5. Now lay the sets beside your machine, ready to sew in order from top to bottom.
6. Sew the first set of squares together. At the end of the seam sew a few stitches 'in the air' before feeding the second set in (chain piecing). We are not cutting any threads until we reach the end of the sets!
7. At the end of the sets, remove from the machine. You've got a chain of 2-patches!
8. Now stack your 3rd column squares, keeping first square right side up on top, and the rest of the column in order from top to bottom.
9. Take them to your machine and piece them in order to their 2nd column neighbours. I like to sit them on my machine bed, to the right of the needle so they are easy to grab.

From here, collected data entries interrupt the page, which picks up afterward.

First-principles data

According to DFT (PBE), tetragonal BaCuCoAs<sub>2</sub> in No. 119 (-3% equibiaxial strain in (001)) has a density of states N(E) averaged over approximately E<sub>F</sub> ± 0.2 eV of 0.859 states/eV per atom, a spin polarization near the Fermi level of -18.59 %, a highest spin magnetic moment among all atomic sites of 0.599 μB, a strain-induced change in total energy of 9.138 meV/atom and an average in-plane stress (tensile positive) of -2.169 GPa. At the DFT (PBEsol) level, tetragonal Sr<sub>2</sub>TiSnO<sub>6</sub> in No. 123 shows a ΔE<sub>f</sub> of -2.77 eV/atom. When Se (P3221) at ambient pressure is measured, the volume is 27.10 Å³/atom (diffraction). At the PET-OMAD-S+D3(BJ) (machine-learned potential) level, trigonal Se (P = 2 GPa) (remark: doubtful: it relaxed to a cell whose proportions differ from the given one's by over 8%) shows a volume of 21.5 Å³ per atom. According to DFT (PBEsol), orthorhombic PdNi<sub>2</sub> in No. 71 (+1.5% strain applied along the [001] axis) has a density of states N(E) averaged over approximately E<sub>F</sub> ± 0.2 eV of 1.725 states/eV per atom, a Fermi velocity averaged over the Fermi surface of 2.276 10⁵ m/s, a spin polarization near the Fermi level of -81.88 % and a highest spin magnetic moment among all atomic sites of 0.778 μB.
Compound, Symmetry, Case, Method, Remark, Work function φ [eV]
ordered Hf0.5Ti0.5As0.5P0.5, P-3m1, "(11-20)-oriented surface, 3.6 Å film", DFT (PBEsol), -, 4.80
SrMnRhGe2, I-4m2, "(100)-oriented surface, 6.2 Å film", DFT (PBEsol), -, 3.69
NiCu2Sn4, C2/m, "(010)-oriented surface, 6.2 Å film", hybrid DFT (HSE06), -, 4.41
TiPdZn2, F-43m, "(110)-oriented surface, 4.3 Å film", optB88-vdW, -, 4.63
Ru4Ni, Immm, "(001)-oriented surface, 13.1 Å film", DFT (PBEsol), -, 4.58
Ta3AsP2, P-6m2, "(11-20)-oriented surface, 5.0 Å film", hybrid DFT (HSE06), -, 4.44
Au4Zn, R-3m, "(10-11)-oriented surface, 10.0 Å film", TM, -, 4.79
Sc2RuPd, P4/mmm, "(110)-oriented surface, 9.1 Å film", r²SCAN+SOC, -, 3.99
La2Sc2BiSb, I4mm, "(100)-oriented surface, 9.0 Å film", DFT (r2SCAN), -, 3.27
Co2AgAl4, R-3m, "(11-20) surface, 4.2 Å film", MS0, doubtful, 4.39
Zr3O2, R-3c, "(10-11)-oriented surface, 9.2 Å film", MS-PBEl, -, 2.74
Co2ZnSi, P4/mmm, "(110)-oriented surface, 7.6 Å film", hybrid DFT (HSE06), -, 4.64
Hf3MnN, Cmcm, "(110)-oriented surface, 12.4 Å film", DFT (PBEsol), -, 3.47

10. Now you've got a string of 3-patches that are starting to look like rows.
11. Continue until you've added all of the columns and you've got your entire block's worth of rows all joined together by their piecing strings. Take your rows to the ironing board and with the wrong side up, lay the top row on the board with the other rows hanging off the front of the board.
12. Press all seams in one direction, then pull the second row up onto the board and press all seams in the opposite direction. Continue until all rows have been pressed in alternate directions. I like to hold on to the last patch of the row to give a little tension as I'm pressing, making sure that each patch is fully pressed out from the seams.
13. Now you're ready to sew the rows together. Nestle the opposing seams together (I like to pin before the seams, just to hold the seam allowances down as they approach the presser foot). I pull my pins out just before sewing over them. Don't worry about those 3 or 4 stitches that you sewed in the air; there is no need to clip the thread, unless of course you want to.
14. Once all of your rows are sewn together, press the seams in the direction that makes sense for your project. In other words, so that the seams of neighbouring blocks will be opposite, allowing you to once again nestle seams and get nice, tight intersections between patches/blocks.
There you have it! Now I am sure some of you will have questions about pressing seams open and I really don't want to get into a huge debate (that's a dead horse that's been flogged many times before on various blogs!). I am a side presser. Always. Except when making wallhangings, or very complicated foundation pieced blocks, or blocks with a crazy number of intersecting seams that would leave a massive lump if you tried to cram them all over to one side.
Let me put it this way: if you want to sleep under your quilt, throw it in the washer and dryer, drag it on picnics, built forts with it, take it to the beach, let your cat knead it into a suitable bed and snuggle underneath it on the couch, then why would you want to expose your piecing threads between each patch? I like my thread nicely protected under a seam allowance, thereby giving my quilt a fighting chance at longevity. Not to mention that every time you have two open seams meeting at right angles, there is a teeny, tiny hole in your quilt top! I'm not saying pressing open is wrong. I just think pressing to the side is going to help my quilts last longer.